Last updated on November 27th, 2019 at 10:03 pm
With an all-electric Fiat 500 planned for 2020 and a pair of Maserati designs to follow, Fiat Chrysler Automobiles (FCA) will be in the market for a lot of batteries. What better way to satisfy that need, than by building a brand new ‘Battery Hub' in Turin. The initial investment is expected to be around €50 million (~£43.1M) with 80,000 units needed in the first 12 months of operation, for the Fiat 500 alone. Ambitious stuff.
While it may seem that Tesla caught the world cold with the introduction of its all-electric vehicles, the reality is that its engineering team had already been working on ideas for next-gen batteries 5 years prior to the introduction of its Roadster in 2008.
Early entry into a market gives you the chance to take a leadership position, but there will also be many millions spent learning the basics. The value of that investment comes back in patents and continued leadership. Most companies take a longer-term, more pragmatic approach: they wait for the technology to mature before taking the plunge.
As the world's 8th largest car company, it owns some of the most prestigious brands in the world – including Alfa Romeo, Jeep and Maserati. On the commercial side, the Ram brand also gives Fiat links with Mitsubishi.

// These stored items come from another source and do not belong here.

## rhombohedral CaF6Sn (R-3), H_i defect, at the defect's most favorable μ limit
r²SCAN with HSE06 band edges results
formation energy (EF = Eg/2): 0.35 eV

## Cd0.5Zn0.5S (P63mc), random alloy
HSE06 results
calculated bandgap: 2.7 eV

## Zr2Co2In (P4/mbm), (201) surface, ending in Co over Zr
r2SCAN results
displacement of surface cobalt atoms away from the middle of the slab: -0.16 Å

## trigonal CaCo2F6 (P-31m), (10-11) surface, F-terminated, with F and Co beneath, from the bulk band edges
r²SCAN+U results
EA: 3.0 eV

## triclinic S3SiTl2 (P-1), H_i defect
DD-RSH-CAM results
(-/+) defect level above the top of the valence band: 1.69 eV
(-/+) defect level below the bottom of the conduction band: 1.23 eV

## chalcopyrite BeP2Sn, Sn_P defect
r²SCAN with HSE06 band edges results
ZPL energy for hole capture by the -1 charge state: 0.91 eV
E_rel (h⁺ capture at q = -1): 0.17 eV
average phonon energy ⟨ħω⟩ for hole trapping at a defect of charge -1: 53 meV
lower-bound estimate of the Huang–Rhys parameter S for hole trapping in charge state -1: 3.2
classical barrier for nonradiative hole capture in charge state -1: 0.84 eV
Eem (radiative h⁺ capture, initial charge -1): 0.75 eV

## hexagonal platinum disulfide (P63mc)
r²SCAN+rVV10 results
energy of exfoliation: 21.0 meV Å⁻²
exfoliation energy: 76 meV/atom
single-layer ionization energy (IE): 6.68 eV

## Co0.5Ru0.5Ga (Pm-3m), random alloy
r2SCAN results
ΔEf: -0.3 eV atom⁻¹

## orthorhombic GaInS3 (Cmc21), N_S defect, Wyck. 4a, frac. coords. 0 0.28 0.24
r²SCAN+rVV10 with HSE06 band edges results
E_ZPL (electron capture, initial charge 0): 1.96 eV
relaxation energy E_rel (electron capture, initial charge 0): 0.41 eV
average vibrational quantum for electron capture by a centre of charge 0: 31 meV
lower-bound Huang-Rhys factor for capture of an electron by the defect with charge 0: 13.0
classical energy barrier to non-radiative electron capture by the defect in charge state 0: 1.48 eV
Eem (radiative e⁻ capture, initial charge 0): 1.55 eV

## BN, Co migration by the interstitial mechanism, zinc-blende, charge 0, unpaired electrons: 1
r2SCAN results
remark: this method missed its lab check
migration barrier in all three dimensions: 0.86 eV

## orthorhombic lead selenide (Cmcm), Pb and Se on each other's sites, charge: 0
r²SCAN+rVV10 results
antisite pair formation energy (nearby sites): 3.59 eV

## hexagonal BaCu2Sr (P63mc)
r²SCAN+rVV10 results
V/N: 33 Å³ per atom

## rhombohedral Cu3Mg2Ni (R-3m), (0001) surface, terminated by 3 Cu, with Mg beneath
r2SCAN results
workfunction: 4.5 eV

## triclinic Br8Hg2KRu (P-1)
r²SCAN+rVV10 results
V/N: 30 Å³ per atom

## CoNi2 (Immm), Ni migration by the vacancy mechanism, path: the easiest that leads in all three directions
r²SCAN on a learned potential's paths results
migration barrier Em for 3D percolation: 1.28 eV

## MgHfRhIr (F-43m), (111) surface, ending in half a plane of Rh over Hf
r2SCAN results
workfunction: 3.9 eV

## wurtzite gallium nitride, nearest-neighbor C_Ga–As_N pair
HSE06 results
remark: As_N–C_Ga(+5) may not be converged; As_N–C_Ga can rearrange into a lower defect
total magnetization for charge state q = +5: 0 Bohr magnetons

## triclinic PS2ScSe2 (P-1)
r²SCAN+rVV10 results
out-of-plane distance between a layer's outermost nuclei: 5.29 Å
d_interlayer (bulk): 6.86 Å
minimum interatomic separation between neighbouring layers: 3.64 Å

## β-K2SO4-type barium orthosilicate, Si_i defect
HSE06 results
(-/0) defect level above the top of the valence band: 4.37 eV
(-/0) defect level below the bottom of the conduction band: 2.05 eV
(2-/-) defect level above the top of the valence band: 4.67 eV
(2-/-) defect level below the bottom of the conduction band: 1.75 eV

## tetragonal MgO6RhSr2 (I4/m), (001) surface, MgRhO4-terminated, with Sr2O2 beneath, from the bulk band edges
r2SCAN results
EA: 5.5 eV

## β-tin tetraborate, Sn_i defect
r²SCAN with HSE06 band edges results
remark: further charges may be stable
no. of unpaired electrons for defect charge +4: 0.00
no. of unpaired electrons for defect charge +2: 0.00
no. of unpaired electrons for defect charge +1: 1
no. of unpaired electrons for defect charge 0: 0.00

## MgMnSi2O6 (C2/c), (001) surface, ending in O over O and SiO, from the bulk band edges
HSE06 results
EA: 1.8 eV

## V1.5Cr0.5O3 (C2/c), random alloy
HSE06 results
calculated bandgap: 2.4 eV

## rhombohedral bismuth telluride (R-3m), self-trapped electron
r²SCAN+rVV10 results
remark: no self-trapped carrier was found
EST: 0.00 eV

## defect chalcopyrite zinc aluminum selenide, F_Se defect
r²SCAN with HSE06 band edges results
remark: further charges may be stable
(-/+) defect level above the top of the valence band: 2.42 eV
(-/+) defect level below the bottom of the conduction band: 0.88 eV

## trigonal AgAlF6Zn (P-31c), Zn_Ag defect, at the defect's most favorable μ limit
r²SCAN with HSE06 band edges results
formation energy (EF = Eg/2): 2.17 eV

## orthorhombic lanthanum rhodate (Pnma), Cl_O defect, on the 8d position, fractional coordinates 0.2, 0.55, 0.7
r²SCAN with HSE06 band edges results
remark: further charges may be stable
no. of unpaired electrons for defect charge +1: 0.00
no. of unpaired electrons for defect charge 0: 1

## orthorhombic AlCa3P3 (Pnma), self-trapped electron
r2SCAN results
remark: no self-trapped carrier was found
EST: 0.00 eV

## Tutton salt Cs2Fe(SO4)2·6H2O, (010) surface, O-terminated, with OH beneath
r²SCAN+U results
sphere-integrated magnetic moment of the topmost iron atoms: 3.51 Bohr magnetons

## triclinic magnesium pyrovanadate, Mg_i defect, at the defect's most favorable μ limit
r²SCAN with HSE06 band edges results
remark: further charges may be stable
formation energy (EF = Eg/2): 0.36 eV

## andalusite (Al2O5Si), Mn_Al defect, Wyckoff position 4e at (0, 0, 0.24)
HSE06 results
remark: further charges may be stable
(0/+) defect level above the top of the valence band: 1.40 eV
(0/+) defect level below the bottom of the conduction band: 5.43 eV
(-/0) defect level above the top of the valence band: 4.07 eV
(-/0) defect level below the bottom of the conduction band: 2.75 eV

## tetragonal BaCrF4 (I4/mcm), (001) surface, terminated by a half layer of Cr, with 2 F beneath
r²SCAN+U results
calculated surface bandgap Eg: 3.19 eV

FCA has announced that investment over the next two years will amount to €5 billion in Italy alone, and will include the electrification of many of its more famous products. It expects to have 12 fully electric vehicles in the market by the end of 2021.

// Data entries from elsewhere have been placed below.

Simulation summary

O substituting for N in Ti4GaN2 (Cmcm) (25% O) was studied in r2SCAN+SOC, where its density of states within about 0.4 eV of the Fermi energy equals 0.490 states/eV per atom.

Iridium-site bismuth in TaIrSi (Pnma) (site fraction 1/8) was studied in vdW-DF3-opt1, where its density of states within about 0.4 eV of the Fermi energy equals 0.449 states/eV per atom.

Within r2SCAN+rVV10, W₅Cr₃N₈ (P3m1) is found to have a density of states within about 0.4 eV of the Fermi energy of 0.397 states/eV per atom, a spin polarization near E_F of 18.57 % and a maximum spin magnetic moment on a single atom of 1.814 μB.

Within r2SCAN, the neutral hydrogen interstitial (Hᵢ) in ZrTi₂VN₄ (F222) (32-atom cell) is found to have a density of states within about 0.4 eV of the Fermi energy of 0.361 states/eV per atom, a spin polarization near E_F of 4.45 %, a total spin magnetic moment of the cell of 0.254 μB and a maximum spin magnetic moment on a single atom of 1.825 μB.

Ti5MoBi2 (I4/mmm) was studied in r2SCAN+SOC, where its density of states within about 0.4 eV of the Fermi energy equals 0.861 states/eV per atom.

NbCo5 (F-43m) was studied in PBEsol, where its density of states within about 0.4 eV of the Fermi energy equals 1.407 states/eV per atom, its spin polarization near E_F equals -59.08 % and its maximum spin magnetic moment on a single atom equals 1.567 μB.

Within BEEF-vdW, KSrNb₂O₆ (Cmmm) is found to have a density of states within about 0.4 eV of the Fermi energy of 0.189 states/eV per atom.

A neutral aluminum-site vacancy (V(Al)) (site 4 of 4) in YZr₃Al₈ (R3m) (36-atom cell) was studied in r2SCAN, where its density of states within about 0.4 eV of the Fermi energy equals 0.482 states/eV per atom.

Within PBEsol, a gallium dopant on a tin site (Ga(Sn)) in Sc₂Pd₂Sn (P4/mbm) (1 in 6) is found to have a density of states within about 0.4 eV of the Fermi energy of 0.577 states/eV per atom.

Within mBEEF, a strontium dopant on a barium site (Sr(Ba)) (site 1 of 2) in Ba₄La₃YTe₈ (R3̄m) (1 in 8) is found to have a density of states within about 0.4 eV of the Fermi energy of 0.622 states/eV per atom.

NiCu5Al6 (Cmmm) was studied in r2SCAN, where its density of states within about 0.4 eV of the Fermi energy equals 0.207 states/eV per atom.

Within PBEsol, a neutral aluminum-site vacancy (V(Al)) (site 3 of 3) in Mg₅Al₉ (R3̄m) (56-atom cell) is found to have a density of states within about 0.4 eV of the Fermi energy of 0.420 states/eV per atom.

Within LDA, a neutral Ca vacancy (12-fold site) in Ca3Ga4Al2 (C2/m) (27-atom cell) is found to have a density of states within about 0.4 eV of the Fermi energy of 0.390 states/eV per atom.

A neutral Pt interstitial in Pt5AlSn (P4/mmm) (28-atom cell) was studied in r2SCAN, where its density of states within about 0.4 eV of the Fermi energy equals 0.418 states/eV per atom.

Within HSE06, Fe₁₁Ni₂Co₂Pt (Pmmm) (far pair) is found to have a density of states within about 0.4 eV of the Fermi energy of 0.238 states/eV per atom, a spin polarization near E_F of -0.06 %, a total spin magnetic moment of the cell of 39.75 μB and a maximum spin magnetic moment on a single atom of 3.278 μB.

Within BEEF-vdW, distrontium copper trioxide (Immm) is found to have a density of states within about 0.4 eV of the Fermi energy of 0.130 states/eV per atom.

ZrPtIn5 (P4/mmm) was studied in r2SCAN+SOC, where its density of states within about 0.4 eV of the Fermi energy equals 0.421 states/eV per atom.

Within TASK, Ti substituting for Y (next to 3 Ca, 12 Mg and 1 Y) in CaMg8Y3 (P3m1) (1 in 9) is found to have a density of states within about 0.4 eV of the Fermi energy of 0.671 states/eV per atom, a spin polarization near E_F of 6.30 % and a maximum spin magnetic moment on a single atom of 1.845 μB.

BaRh₂P₂ (I4/mmm) was studied in r2SCAN, where its density of states within about 0.4 eV of the Fermi energy equals 0.653 states/eV per atom.

HfZr₂TaS₈ (C2/m) was studied in SG4, where its density of states within about 0.4 eV of the Fermi energy equals 0.291 states/eV per atom.

Hf₂Ta₄C₅ (C2/m) was studied in HISS, where its density of states within about 0.4 eV of the Fermi energy equals 0.217 states/eV per atom.

Within r2SCAN+rVV10, Mn8Si (I4/mmm) is found to have a density of states within about 0.4 eV of the Fermi energy of 1.127 states/eV per atom.

Within r2SCAN+SOC, a neutral Ag interstitial in Mg3Y3AuAgCu (P3) (27-atom cell) is found to have a density of states within about 0.4 eV of the Fermi energy of 0.662 states/eV per atom.

Hf₇NbRh₂Zn₂ (I4/mmm) (far pair) was studied in HISS, where its density of states within about 0.4 eV of the Fermi energy equals 0.455 states/eV per atom.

“The automotive industry is undergoing a period of profound change and one of the major trends is closely linked to electrification,” said Pietro Gorlier, Chief Operating Officer (EMEA). “With its new car battery assembly center at Mirafiori, FCA accelerates its drive to electrify, adding now another element to the ‘ecosystem’ that starts from supply chain and ends with customer support. A journey passing through the recent partnerships on recharging infrastructure, Vehicle–to-Grid and services to support customers of hybrid and full electric cars, from Italy to the rest of the world.”

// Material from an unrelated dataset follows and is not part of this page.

Task: estimate the LAK result for the (001) surface of MgS2 in Pa-3 (15.2 Å film) (remark: doubtful: it includes the strain energy of another functional's geometry).
Answer: γ_surf 0.47 J/m²

Task: estimate the DFT-r2SCAN result for a (11-20) thin film of Ba-La compound BaLa3 (about 11 Å thick).
Answer: N(E) within ~0.2 eV of EF 1.593 states/eV per atom

Task: estimate the DFT-HSE06 result for the strontium platinum germanide SrPt2Ge in P63/mmc, No. 194.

In a statement to the media, FCA said: “the new ‘Battery Hub' will also have space for training courses as well as prototyping and experimentation during the pilot process. This initiative will allow FCA to respond quickly to the continually evolving electrification sector. The new ‘Battery Hub' will also have an advanced technology center dedicated to quality control and testing of components provided by industry-leading suppliers. After assembly, state-of-the-art electronically-controlled systems will be used to test the efficiency of the batteries. Comau will be a partner of the initiative thanks to its expertise in the assembly process”.
Essential to FCA's plans, is integration between human and robot workers, allowing the centre to be as modular and flexible as possible. The likelihood is that FCA will begin learning about the electrification process in Europe, then carry those ‘learnings' across the Atlantic for the benefit of its Dodge and Chrysler-branded cars.
With regard to the Fiat 500 EV that will start production soon, spy-shots that have been seen by WhichEV indicate that the external changes will be cosmetic. We're expecting it to be unveiled at 2020 Geneva International Motor Show.